Emily was a seer of the subtle, yet she lived so simply. She spent her entire life on her family's land in Amherst, a property that in her time held nearly 20 acres of meadow, orchard, and birdsong in every direction. Her brother Austin and her best friend (and speculated lover) Susan Gilbert lived next door. She stayed mostly close to home. She loved to bake for friends and neighbors. She tended her garden and inner world with equal presence.
Emily was deeply spiritual, yet she resisted the strict revivalism sweeping through Amherst during her youth. While the people around her were making public declarations of salvation, Emily subtly refused.
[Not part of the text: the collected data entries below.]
First-principles data

WInO4 (space group Cmmm) by r2SCAN meta-GGA => longest W bond length in the first coordination shell 2.037 Å
WV3O8 (space group Cmmm), -1% biaxial strain in the (001) plane by r2SCAN meta-GGA => longest W bond length in the first coordination shell 1.928 Å, strain perpendicular to the (001) plane 0.808 %
WCu5 (space group Amm2), -4.5% biaxial strain in the (100) plane by r2SCAN meta-GGA => longest W bond length in the first coordination shell 2.646 Å, strain perpendicular to the (100) plane 3.712 %
W2O5 (space group C2/c), -3% biaxial strain in the (001) plane by r2SCAN meta-GGA => longest W bond length in the first coordination shell 2.097 Å, strain perpendicular to the (001) plane 3.454 %
WNb2Ge2Si4 (space group C2/m), +3% uniaxial strain along [001] by r2SCAN meta-GGA => longest W bond length in the first coordination shell 2.814 Å, average Poisson strain -0.618 %
NbWC2 (space group Pmm2), +3% uniaxial strain along [100] by r2SCAN meta-GGA => longest W bond length in the first coordination shell 2.251 Å, average Poisson strain -0.559 %
V2W2Mo3 (space group C2/m), -0.75% biaxial strain in the (001) plane by r2SCAN meta-GGA => longest W bond length in the first coordination shell 2.736 Å, strain perpendicular to the (001) plane 0.661 %
ScWMo4 (space group C2/m), +2% uniaxial strain along [001] by r2SCAN meta-GGA => longest W bond length in the first coordination shell 2.784 Å, average Poisson strain -0.487 %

Calculated properties

According to r2SCAN, Fe2Pt in I41/amd, No. 141 has a formation enthalpy of -0.22 eV atom⁻¹.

According to PBEsol, a thin film exposing the (110) face of rhodium aluminide (≈8 Å thick, Al → Zr substitution at the outermost Al sites) has a workfunction of 4.03 eV.

According to LDA, a (001) slab of tungsten molybdenum silicide (W2MoSi6) (C222) (t_film = 6.6 Å) has a workfunction of 4.47 eV.

At the r2SCAN level, a Zr2AlN MAX phase(10-10) slab (t_film = 14.1 Å) shows a workfunction of 3.84 eV.

In the lab, Al (fcc, Fm-3m) shows a work function of 4.08 eV. According to PBE, the (10-10) surface of hcp Al (P63/mmc) (9.8 Å film) has a workfunction of 4.12 eV.

According to rev-vdW-DF2, a 2D sheet of tantalum molybdenum selenide (TaMoSe4) (Cm) (2-layer slab) has a workfunction of 5.66 eV.

According to PBEsol, a (11-20) slab of titanium nickel silicide (TiNiSi4) (R-3m) (t_film = 7.3 Å) has a workfunction of 4.58 eV.

According to RPBE, Sc-site Pb (next to 4 S and 2 Se) in a sheet of Sc4S3Se3 (1 of 8 replaced) (remark: doubtful) has a workfunction of 5.81 eV.

At the r2SCAN level, an intermetallic NbCo2Al(110) slab (P4/mmm) (t_film = 5.9 Å) shows a workfunction of 4.34 eV.

At the PBEsol level, the (11-20) surface of MgMnMo2N4 (P-3m1) (5.7 Å film) shows a workfunction of 4.14 eV.

According to optB88-vdW, a (110) slab of hafnium zirconium nitride (HfZrN2) (P4/mmm) (t_film = 4.5 Å) has a workfunction of 2.99 eV.

According to PBEsol, a TaSi3C2Ge2(11-20) slab (P3m1) (t_film = 8.4 Å) has a workfunction of 4.65 eV.

At the PBE level, a thin film exposing the (110) face of indium arsenide (≈13 Å thick, As → N substitution at the outermost As sites) shows a workfunction of 4.55 eV.

According to PBEsol, a W3GeSi5(010) slab (Cm) (t_film = 4.6 Å) has a workfunction of 4.59 eV.

According to PBEsol, an intermetallic PdAu2(001) slab (I4/mmm) (t_film = 12.1 Å) has a workfunction of 5.29 eV.

According to r2SCAN, an intermetallic Sc2Nb2AuAg(010) slab (Cm) (t_film = 6.1 Å) has a workfunction of 3.61 eV.

At the PBE level, the (110) surface of BeCo (Pm-3m) (11.0 Å film) shows a workfunction of 4.94 eV.

According to PBEsol, an intermetallic MoFeAl6(010) slab (C2/m) (t_film = 9.1 Å) (remark: doubtful) has a workfunction of 4.45 eV.

At the r²SCAN+rVV10 level, an intermetallic WCoCuAl(110) slab (P4mm) (t_film = 7.9 Å) (remark: doubtful) shows a workfunction of 4.52 eV.

At the r²SCAN+rVV10 level, an anti-CdI2-type silver(I) oxide(10-11) slab (t_film = 12.1 Å) shows a workfunction of 5.34 eV.

At the optB88-vdW level, a (100) slab of palladium nickel germanide (PdNiGe2) (Pmn2_1) (t_film = 14.3 Å) shows a workfunction of 4.79 eV.

At the PBE level, a B20 ruthenium monosilicide(001) slab (t_film = 9.4 Å) shows a workfunction of 4.50 eV.

At the PBEsol level, a (11-20) slab of tungsten molybdenum nitride (WMoN2) (P3m1) (t_film = 7.3 Å) shows a workfunction of 4.25 eV.

According to PBEsol, an intermetallic Rb5Sr2Bi3(100) slab (I4/mmm) (t_film = 8.8 Å) has a workfunction of 2.32 eV.

According to RPBE, a (11-20) film of In2PAs (about 10 Å thick ({110} on the underlying cubic axes), with Ga for the outermost In) has a workfunction of 4.64 eV.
HSE12 predicts that monoclinic RbNa2Sc3S6 in Cm (remark: doubtful) has an electron effective mass of 0.79 m0.
DFT (PBEsol) predicts that monoclinic Cu2CaSnSSe3 in Cm has an electron effective mass of 0.11 m0.
DFT (PBEsol) gives cubic NaLi3TiS4 in P-43m (remark: doubtful) an electron effective mass of 1.72 m0.
r2SCAN+D4 gives orthorhombic K5H4Cl in Immm an electron effective mass of 0.63 m0.
r2SCAN+D3(BJ)-ATM predicts that trigonal SrSnF6 in P312 has an electron effective mass of 0.69 m0.
r2SCAN meta-GGA gives Rb2HOCl in P21/m an electron effective mass of 0.44 m0.
HSE06 hybrid DFT gives rhombohedral GaAsO3 in R3m an electron effective mass of 0.36 m0.
r2SCAN meta-GGA gives tetragonal Li4BaN2 in I41/amd an electron effective mass of 0.34 m0.
DFT (PBEsol) predicts that hexagonal LiBa2CuP2 in P-6m2 (remark: doubtful: the gap is so narrow that the bands may be inverted) has an electron effective mass of 0.47 m0.
WC gives trigonal TiSi2C3 in P3m1 (remark: doubtful) an electron effective mass of 0.98 m0.
WC predicts that trigonal Pb2CdSe2Te in P-3m1 has an electron effective mass of 0.21 m0.
DFT (PBEsol) gives tetragonal Na6S2Se in I4/mmm an electron effective mass of 0.26 m0.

Computed values

TiRuAgAl (space group I-4m2, no. 119), (100) facet, slab thickness = 5.6 Å by AM05 -> work function φ 4.10 eV
Sr2PdGa10 (space group I4/mmm), (101) surface, 4.3 Å film by HSE06 -> work function φ 3.80 eV
CoNi2Ga6 (space group P-3m1, no. 164), (10-10) facet, slab thickness = 13.8 Å by HSE06 -> work function φ 4.31 eV
Nb5Fe (space group Cmmm, no. 65), (100) facet, slab thickness = 6.8 Å by r2SCAN (remark: doubtful) -> work function φ 4.58 eV
BaSrRhGe (space group R3m, no. 160), (11-20) facet, slab thickness = 8.6 Å by r2SCAN -> work function φ 2.66 eV
VMo2 (space group C2/m, no. 12), (001) facet, slab thickness = 4.4 Å by PBEsol -> work function φ 4.60 eV
HfMoAs (space group P-62m, no. 189), (10-10) facet, slab thickness = 12.2 Å by r2SCAN+SOC -> work function φ 3.99 eV
HfAg (space group P4/nmm, no. 129), (001) facet, slab thickness = 19.6 Å by r2SCAN+SOC -> work function φ 4.29 eV
La3Y2Au3, (001) film, about 11 Å thick (on the ordered crystal's own axes) by PBEsol -> work function φ 2.93 eV
Co6Cu (space group C2/m, no. 12), (001) facet, slab thickness = 22.0 Å by HSE06 -> work function φ 4.15 eV
Ti2Ru (space group Cmcm, no. 63), (010) facet, slab thickness = 6.6 Å by vdW-DF-cx -> work function φ 4.48 eV
Hf2IrCo2, thin film exposing the (100) face, approximately 10 Å thick, indexed in the ordered unit cell, with Ni on the outermost Co sites by r2SCAN -> work function φ 3.66 eV
MoPt4 (space group I4/m, no. 87), (100) facet, slab thickness = 6.2 Å by r2SCAN+SOC -> work function φ 5.27 eV
CaSb (space group P6_3/mmc, no. 194), (10-10) facet, slab thickness = 12.3 Å by MS-PBEl (remark: doubtful: the cells may differ in a second way, such as a distortion that only some of them made, so their differences needn't come from the stated change) -> work function φ 2.91 eV
YTi2Ir2, thin film exposing the (100) face, approximately 8 Å thick, indexed in the unit cell of the ordered structure by HSE06 -> work function φ 3.62 eV
Sc3IrGa2Al3 (space group P-62m, no. 189), (10-10) facet, slab thickness = 23.0 Å by MGGAC -> work function φ 3.76 eV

Computed values

With MVS, we obtain for CdZn<sub>5</sub>Se<sub>2</sub>Te<sub>4</sub> (P3m1) a directional harmonic mean hole mass ⟨1/m<sub>h</sub>*⟩⁻¹ of 0.462 m_0.
Calculations on Li<sub>2</sub>SrGeSe<sub>4</sub> (I-42m) (1 GPa) with SCAN yield a directional harmonic mean hole mass ⟨1/m<sub>h</sub>*⟩⁻¹ of 0.625 m_0.
With GGA-PBEsol, we obtain for Ca<sub>3</sub>HfMn<sub>2</sub>O<sub>9</sub> (P-3m1) (in the Sr<sub>3</sub>HfMn<sub>2</sub>O<sub>9</sub> lattice) (remark: doubtful) a directional harmonic mean hole mass ⟨1/m<sub>h</sub>*⟩⁻¹ of 3.170 m_0.
Calculations on CrGaSe<sub>3</sub> (P2<sub>1</sub>/m) (FM) with rev-vdW-DF2 (remark: doubtful) yield a directional harmonic mean hole mass ⟨1/m<sub>h</sub>*⟩⁻¹ of 0.732 m_0.
With TPSS, we obtain for ordered NaMgAs<sub>0.5</sub>P<sub>0.5</sub> (P-4m2) (in the Na<sub>2</sub>Cd<sub>2</sub>AsP lattice) a directional harmonic mean hole mass ⟨1/m<sub>h</sub>*⟩⁻¹ of 0.291 m_0.
Calculations on Cs2Hg2Br2I3Cl (Pm) with r2SCAN meta-GGA (remark: doubtful) yield a directional harmonic mean hole mass ⟨1/m<sub>h</sub>*⟩⁻¹ of 1.925 m_0.
With r²SCAN+D3(BJ), we obtain for CSe2 (Pa-3) a directional harmonic mean hole mass ⟨1/m<sub>h</sub>*⟩⁻¹ of 1.225 m_0, a Hill-averaged shear modulus G<sub>H</sub> of 3.32 GPa, a Young's modulus (Voigt–Reuss–Hill average) of 8.60 GPa, a c<sub>11</sub> of 10.21 GPa and a c<sub>12</sub> of 5.37 GPa.
Calculations on As<sub>4</sub>GeS<sub>8</sub> (F-43m) (4.5 GPa) with TASK yield a directional harmonic mean hole mass ⟨1/m<sub>h</sub>*⟩⁻¹ of 0.607 m_0 and a median energy of optical excitations of 4.402 eV.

She wrote in a letter, “I am standing alone in rebellion; and by this uprising, I shall be saved.” Her spirituality was private and experiential, woven into her daily life and her poetry, not something she broadcast in public displays.
On my pilgrimage, I toured the Emily Dickinson Homestead - the home where she lived, wrote, and dreamed. I found her bedroom to be the most luminous space in the house, sunlight pouring in from every direction - her small writing desk placed directly before the window.
Emily’s bedroom
The guide shared that as Emily grew older, she became less physically present in certain social circles, not because she was withdrawing from life - she still saw the people she wanted to see! She simply had less tolerance for superficial small talk.
The guide felt biographers misrepresent her when they call her a recluse. Emily did see people. She spent time with those she loved. She simply had little interest in surface appearances, and perhaps less patience for puzzled looks from those who couldn't comprehend her way of being.
One of my favorite poems she wrote:
I'm Nobody! Who are you?
Are you – Nobody – too?
Then there's a pair of us!
Don't tell! they'd advertise – you know!
How dreary – to be – Somebody
How public – like a Frog –
To tell one's name – the livelong June –
To an admiring Bog!
Emily’s home
What inspires me most about Emily is the way she lived in relationship to her art, her inner life, and her loved ones. She tended both the profound and the ordinary with equal reverence. It wasn't an either/or existence. She didn't have to turn her back on her relationships to dwell in the depths, nor did she abandon her depths to show up for those she loved.
Only a handful of her poems were published in her lifetime - and most were edited so heavily they barely resembled her voice. The rest she kept tucked away in small, hand-sewn fascicles: bundles of folded paper she stitched together herself, storing nearly 1,800 poems in drawers, boxes, and hidden corners of her room.
After her death, her sister Lavinia discovered these packets and committed to bringing them into the world. Much later, scholars restored Emily's original punctuation, capitalization, and expressive dashes, allowing her true voice to finally shine through.
In these archives, we see that Emily wrote about fame with prophetic clarity:
“Fame is a bee.
It has a song—
It has a sting—
Ah, too, it has a wing.”
Emily's home held by an autumnal dreamdate
Emily's didn't seek fame; she sought truth. She lived a profoundly rooted life while tending an inner cosmos so vast it would take the world more than a century to catch up.
During this pilgrimage, something in Emily's way of living awakened a kind of permission in me - a reminder that a simple life can be a deeply fulfilling one. One that is both ordinary and mystical, family-centered and creatively alive. A life where depth doesn't depend on display, and meaning doesn't require a spotlight to be real.
We each carry worlds inside us - worlds that don't need to be public to be true, worlds that shape our days in ways we may never fully understand.
These worlds don't become more real through a critical and praising audience. They are real because we live in them, with them, and through them - and tending them is its own form of artistry and courageous inner communion.
Wherever these words find you today, may you honor where you are, and let the spirit of your soul sing in whatever form feels truest - whether whispered, shouted, shared, or held close to your heart.
And if you're feeling lost or unsure, perhaps a small pilgrimage of your own - across a river, across town, or simply across the threshold of your own bedroom - might help reawaken what's been waiting to be felt.